What the task asks: Nothing beyond the line containing "Q: What does GGA-PBEsol give for the" should be printed; print each line exactly from the first line of the listing below through it.

Given data:
Q: What does r²SCAN give for the (001) RuIn₃ surface (P4₂/mnm) (7.2-Å-thick slab)?
A: The work function is 4.30 eV.

Q: What does GGA-PBE give for HfTi₂GeO₈ (C222)?
A: The calculated widest gap near the Fermi level is 2.448 eV and the calculated gap between filled and empty levels is 2.448 eV.

Q: What does SevenNet-0+D3(BJ) (machine-learned potential) give for Ta₂O₅ (Cmmm)?
A: The volume is 14.0 Å³/atom.
In the lab, Ta2O5 (Pmmm) shows a volume of 12.73 Å³/atom (diffraction).

Task: estimate the r²SCAN result for MgZnSnGeO6 (R3).
Answer: mean electron effective mass 0.28 m_e

Q: What does GGA-PBEsol give for a neutral Zn-on-P antisite defect in chalcopyrite ZnSnP₂ (calculated in a cell of 32 atoms)?
A: The mean outward shift of the defect site's first shell of neighbours is 0.121 Å and the largest shift of a host atom is 0.341 Å.

Task: estimate the vdW-DF result for a free-standing 2D crystal of HfTaSSe₃ (Cm) (2-layer-thick film).
Answer: work function 5.01 eV

Task: estimate the SCAN result for the (010) monoclinic HfO₂ surface (P2₁/c) (10.3-Å-thick slab).
Answer: ionization energy 3.84 eV

Q: What does MACE-MPA-0 (machine-learned potential) give for In₄GaSb₅ (R3m) (remark: without LO-TO splitting)?
A: The highest zone-center phonon frequency is 189 cm-1.

Q: What does GGA-PBE give for FeCuIr₄Se₈ (F-43m) (remark: not the ground state)?
A: The lattice constant a is 10.45 Å.

Q: What does GGA-PBEsol give for the (010) surface of Au2O3 (Fdd2) (9.6 Å film)?
A: The electron affinity is 6.34 eV.

Task: estimate the GGA-PBE result for the (11-20) surface of wurtzite AlP (P63mc) (3.9 Å film).
Answer: ionization energy 5.98 eV

Task: estimate the PBE+D3 result for S substituting for F in LiF2H (R-3m) (1 in 16).
Answer: substitution energy 6.20 eV

Task: estimate the GGA-PBEsol result for RuFe₂Pd (P4/mmm) (remark: not the ground state).
Answer: formation energy 0.19 eV/atom

Task: estimate the GGA-PBEsol result for the (110) surface of CoTi (Pm-3m) (4.2 Å film) (remark: doubtful).
Answer: density of states within about 0.2 eV of the Fermi level 0.899 states/eV per atom

Task: estimate the r²SCAN result for Pb₂FeTaO₆ (P4/mmm) (remark: not the ground state).
Answer: net magnetic moment 0.48 μB/atom

Task: estimate the GGA-PBEsol result for gamma-MoC (P-6m2).
Answer: density of states within about 0.2 eV of the Fermi level 0.210 states/eV per atom and mean Fermi velocity 5.747 10⁵ m/s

Exercise result:
Q: What does r²SCAN give for the (001) RuIn₃ surface (P4₂/mnm) (7.2-Å-thick slab)?
A: The work function is 4.30 eV.

Q: What does GGA-PBE give for HfTi₂GeO₈ (C222)?
A: The calculated widest gap near the Fermi level is 2.448 eV and the calculated gap between filled and empty levels is 2.448 eV.

Q: What does SevenNet-0+D3(BJ) (machine-learned potential) give for Ta₂O₅ (Cmmm)?
A: The volume is 14.0 Å³/atom.
In the lab, Ta2O5 (Pmmm) shows a volume of 12.73 Å³/atom (diffraction).

Task: estimate the r²SCAN result for MgZnSnGeO6 (R3).
Answer: mean electron effective mass 0.28 m_e

Q: What does GGA-PBEsol give for a neutral Zn-on-P antisite defect in chalcopyrite ZnSnP₂ (calculated in a cell of 32 atoms)?
A: The mean outward shift of the defect site's first shell of neighbours is 0.121 Å and the largest shift of a host atom is 0.341 Å.

Task: estimate the vdW-DF result for a free-standing 2D crystal of HfTaSSe₃ (Cm) (2-layer-thick film).
Answer: work function 5.01 eV

Task: estimate the SCAN result for the (010) monoclinic HfO₂ surface (P2₁/c) (10.3-Å-thick slab).
Answer: ionization energy 3.84 eV

Q: What does MACE-MPA-0 (machine-learned potential) give for In₄GaSb₅ (R3m) (remark: without LO-TO splitting)?
A: The highest zone-center phonon frequency is 189 cm-1.

Q: What does GGA-PBE give for FeCuIr₄Se₈ (F-43m) (remark: not the ground state)?
A: The lattice constant a is 10.45 Å.

Q: What does GGA-PBEsol give for the (010) surface of Au2O3 (Fdd2) (9.6 Å film)?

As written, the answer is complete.